On June 21, 2013, an operator in the main control room noted that the RCIC turbine speed indicator was indicating 1200 revolutions per minute with the system in a standby readiness condition. The licensee documented this condition in CR 01884388. The operations shift manager reviewed this condition report but did not perform an IOD for RCIC based on the determination that the speed indicating meter was not classified as safety-related and did not perform any safety or TS function.

Although the RCIC system is not considered a safety-related system at Duane Arnold, it is risk significant and important to safety. It also has a TS-defined function to remain Operable in Modes 1, 2, and 3 if reactor steam dome pressure is greater than 150 pounds per square inch gauge (psig). Duane Arnold classifies several components of the RCIC system as safety-related, and treats them as safety-related in their Quality Assurance program; however, the main control room RCIC turbine speed indicator was not one of these components. The licensee determined that the RCIC turbine speed indicator was a degraded instrument and closed the condition to a work request to be completed at a later date and did not further investigate the impact on the RCIC system.

On August 22, 2013, the licensee removed the RCIC system from service for planned maintenance, entered a 14-day TS LCO, and began troubleshooting of the RCIC turbine speed indicator. Instrumentation and Control technicians were unable to obtain the expected results during troubleshooting and the licensee decided to back out of the troubleshooting and rescheduled a repair for a later date in order to re-plan the activity.

Quarterly surveillance testing of the RCIC system commenced in order to restore the RCIC to an operable status. When control room operators attempted to start the RCIC system per procedure by opening the steam supply valve, the RCIC turbine tripped on an overspeed condition via the electronic overspeed trip device. The operators secured the RCIC system and remained in the 14-day LCO to investigate the cause of the RCIC turbine trip.

During the investigation, the licensee identified that a voltage-dropping resistor from the 125 VDC electrical system to the RCIC EG-M (governor) power supply had failed.

This had caused an incorrect voltage to be supplied to the RCIC EG-M, and in turn caused the turbine to overspeed upon startup. The licensee further identified that the EG-M governor failure was also responsible for the faulty RCIC speed indication in the main control room discovered initially on June 21, 2013. Further review of the RCIC EG-M circuitry diagram confirmed that the speed indicator was connected to the EG-M circuitry and could be affected by changes in the RCIC EG-M controls. The overspeed trip of RCIC on August 22, 2013, revealed to the licensee that RCIC was therefore inoperable since June 21, 2013 (a total of 63 days). Because this period of inoperability was longer than the allowed outage time of TS 3.5.3, Condition A (14 days), an apparent violation of TS had occurred and the issue was potentially risk significant.
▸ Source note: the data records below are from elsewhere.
* SnPbS₂ [Pmc2₁, No. 26], temperature: 600, bands: hse06, carriers: electrons, doping: 19: r²SCAN's bands fitted to HSE06's (with spin-orbit coupling) band gap used in the calculation (HSE06 with spin-orbit coupling) 0.81 eV
* Zn₃Sb₂Se₆ [I4̄3m, No. 217], temperature: 900, bands: hse06, carriers: electrons, doping: 19: r²SCAN's bands fitted to HSE06's (with spin-orbit coupling) band gap used in the calculation (HSE06 with spin-orbit coupling) 2.70 eV
* BiSbTe₄ [P3m1, No. 156], temperature: 600, bands: hse06, carriers: holes, doping: 19: r²SCAN's bands fitted to HSE06's (with spin-orbit coupling) band gap used in the calculation (HSE06 with spin-orbit coupling) 0.16 eV
* ordered HgAs₀.₅P₁.₅ [Pc, No. 7], temperature: 600, bands: hse06, carriers: holes, doping: 19: r²SCAN's bands fitted to HSE06's (with spin-orbit coupling) band gap used in the calculation (HSE06 with spin-orbit coupling) 1.60 eV
* Mg₂GeTe₄ [Pnma, No. 62], temperature: 900, bands: hse06, carriers: holes, doping: 19: r²SCAN's bands fitted to HSE06's (with spin-orbit coupling) band gap used in the calculation (HSE06 with spin-orbit coupling) 0.93 eV
* NiCd₂O₄ [C2/m, No. 12], temperature: 600, bands: hse06, carriers: holes, doping: 19: r²SCAN's bands fitted to HSE06's (with spin-orbit coupling) band gap used in the calculation (HSE06 with spin-orbit coupling) 1.39 eV
* PtSbAs [P2₁3, No. 198], temperature: 900, bands: hse06, carriers: holes, doping: 19: r²SCAN's bands fitted to HSE06's (with spin-orbit coupling) band gap used in the calculation (HSE06 with spin-orbit coupling) 0.41 eV
* AlAuTi [F4̄3m, No. 216], temperature: 300, bands: hse06, carriers: electrons, doping: 19: r²SCAN's bands fitted to HSE06's (with spin-orbit coupling) band gap used in the calculation (HSE06 with spin-orbit coupling) 1.01 eV
* Zn₁₁SiSb₁₀ [P1, No. 1], temperature: 600, bands: hse06, carriers: holes, doping: 19: r²SCAN's bands fitted to HSE06's (with spin-orbit coupling) band gap used in the calculation (HSE06 with spin-orbit coupling) 0.39 eV
* Mg₃Sb₂ [P3̄m1, No. 164], temperature: 900, bands: hse06, carriers: holes, doping: 19: r²SCAN's bands fitted to HSE06's (with spin-orbit coupling) band gap used in the calculation (HSE06 with spin-orbit coupling) 0.48 eV
* MgAs₄ [P4₁2₁2, No. 92], temperature: 900, bands: hse06, carriers: electrons, doping: 19: r²SCAN's bands fitted to HSE06's (with spin-orbit coupling) band gap used in the calculation (HSE06 with spin-orbit coupling) 1.42 eV
* CuLuO₃ [Pnma, No. 62]: r²SCAN's bands fitted to HSE06's (with spin-orbit coupling) band gap used in the calculation (HSE06 with spin-orbit coupling) 1.70 eV
* Te₂Se [C2, No. 5], temperature: 300, bands: hse06, carriers: holes, doping: 19: r²SCAN's bands fitted to HSE06's (with spin-orbit coupling) band gap used in the calculation (HSE06 with spin-orbit coupling) 0.94 eV
* Sn₃Co₄LaSb₉ [R3, No. 146], temperature: 600, bands: hse06, carriers: electrons, doping: 19: r²SCAN's bands fitted to HSE06's (with spin-orbit coupling) band gap used in the calculation (HSE06 with spin-orbit coupling) 0.40 eV
* Si₄TeS₂ [Pmn2₁, No. 31], temperature: 900, bands: hse06, carriers: holes, doping: 19: r²SCAN's bands fitted to HSE06's (with spin-orbit coupling) band gap used in the calculation (HSE06 with spin-orbit coupling) 0.77 eV
* Bi₂Sn₂Ca₇ [R3̄m, No. 166], temperature: 900, bands: hse06, carriers: holes, doping: 19: r²SCAN's bands fitted to HSE06's (with spin-orbit coupling) band gap used in the calculation (HSE06 with spin-orbit coupling) 0.93 eV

Licensee procedure EN-AA-203-1001, Operability Determinations/ Functionality Assessments, Attachment 1, Operability, Functionality, and Reportability Screening, states, in part, that if the identified condition concerns a TS (structure, system, or component) SSC and may affect the current operability of the SSC to perform its required safety functions, then the required action is to perform an immediate operability determination for the TS SSC. Although the speed indicator was not used for any TS-required functions of the RCIC system, the failure of the speed indicator was indicative of a condition with the RCIC EG-M that constituted an operability concern and an IOD was required per licensee procedures. Additionally, the licensees CAP initial screen team and management review committee reviews and categorization of CR 01884388 did not further question the potential operability impact on RCIC for the degraded turbine speed indicator.
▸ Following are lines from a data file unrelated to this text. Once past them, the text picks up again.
crystal & space group & system & method & remark & result \\
\hline
4H-CSi & - & Ga-Cl pair (GaSi–ClC) & HSE06 hybrid DFT & - & net spin moment (charge +2) 0 μB; net spin moment (charge +1) 1 μB; net spin moment (charge 0) 0 μB; net spin moment (charge -1) 1 μB; net spin moment (charge -2) 0 μB \\
orthorhombic LaO$_{9}$Ta$_{3}$ & Pnma & (001) facet, terminated by 2 Ta over O & r2SCAN meta-GGA & - & theoretical gap at face 3.30 eV \\
monoclinic CdMg$_{2}$Se$_{3}$ & Cc & In-on-Cd substitution (InCd), defect formation energy minimized over growth conditions & r2SCAN+rVV10 with HSE06 band edges & further charges may be stable & formation energy with Fermi level at valence band top (charge +1) -1.63 eV; formation energy with Fermi level at valence band top (charge -1) 3.94 eV \\
tetragonal O$_{4}$SrW & P4/nbm & O vacancy defect (VO) & r2SCAN with HSE06 band edges & - & emission width at 300 K (hole capture at charge +1) 0.72 eV \\
trigonal Co$_{3}$Fe$_{2}$Ge & P$\bar{3}$m1 & (0001) facet, terminated by half a plane of Ge over Co & r2SCAN meta-GGA & - & outer atoms move out from slab middle (Ge) -0.14 Å \\
trigonal Ga$_{5}$La$_{3}$O$_{14}$Sn & P321 & (10$\bar{1}$0) facet, terminated by Ga over O, from the bulk band edges & r2SCAN meta-GGA & - & ionization potential 7.99 eV \\
monoclinic MnSe$_{6}$Ta$_{2}$ & C2/m & (40$\bar{1}$) facet, terminated by Se over Ta & r2SCAN+rVV10 & - & moment within spheres of topmost atoms (Mn) 4.21 μB \\
tetragonal Fe$_{2}$LuSi$_{2}$ & I4/mmm & (001) facet, terminated by half a plane of Lu over Si & r2SCAN meta-GGA & - & surface energy 2.22 J/m² \\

The licensee performed a past operability review and confirmed that the EG-M power supply dropping resistor had indeed failed on June 21, 2013; manifesting itself in the degraded RCIC turbine speed indicator in the main control room. Therefore, the RCIC system was considered inoperable from June 21, 2013, through August 24, 2013; when the RCIC system was restored. The licensee was in the process of performing a root cause evaluation (RCE) at the end of the inspection period to evaluate the causal factors surrounding the failure to identify and evaluate the speed indicator impact on RCIC operability.

Analysis:

The inspectors determined that the licensees failure to perform an immediate operability determination in accordance with licensee procedures on June 21, 2013, when a RCIC system turbine speed indicator in the main control room was found degraded was a performance deficiency, because it was the result of the failure to meet a procedure requirement, and the cause was reasonably within the licensees ability to foresee and correct and should have been prevented.
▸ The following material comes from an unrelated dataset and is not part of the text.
First-principles data

CdSO3 in P2_1/c, no. 14 | r²SCAN | hydrogenic donor binding energy: 282.5 meV | hydrogenic donor radius: 3.5 Å | static dielectric constant for point-charge screening: 8.1
rock-salt GaN in Fm-3m | r²SCAN | hydrogenic donor binding energy: 1.4 meV | hydrogenic donor radius: 95.5 Å | static dielectric constant for point-charge screening: 52.5
Cd2Mg2Te3Se in P-4m2, no. 115 | r²SCAN+rVV10 | hydrogenic donor binding energy: 28.4 meV | hydrogenic donor radius: 29.2 Å | static dielectric constant for point-charge screening: 8.7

The performance deficiency was determined to be more than minor and a finding because it impacted the Mitigating Systems Cornerstone attribute of equipment performance and adversely affected the cornerstone objective of ensuring the availability, reliability, and capability of systems that respond to initiating events to prevent undesirable consequences. Specifically, the performance deficiency resulted in the inoperability of the RCIC system from June 21 through August 24, 2013.

The inspectors evaluated the finding in accordance with IMC 0609, Appendix A, The Significance Determination Process (SDP) for Findings At-Power, Exhibit 2 for the Mitigating Systems Cornerstone. The inspectors answered Yes to the screening question under the Mitigating Systems Cornerstone Does the finding represent an actual loss of function of at least a single Train for > its Tech Spec Allowed Outage Time OR two separate safety systems out-of-service for > its Tech Spec Allowed Outage Time?, since the finding represented an actual loss of function of a single train (RCIC)for 64 days, which is greater than the TS allowed outage time of 14 days. Therefore, a detailed risk evaluation was performed using IMC 0609, Appendix A.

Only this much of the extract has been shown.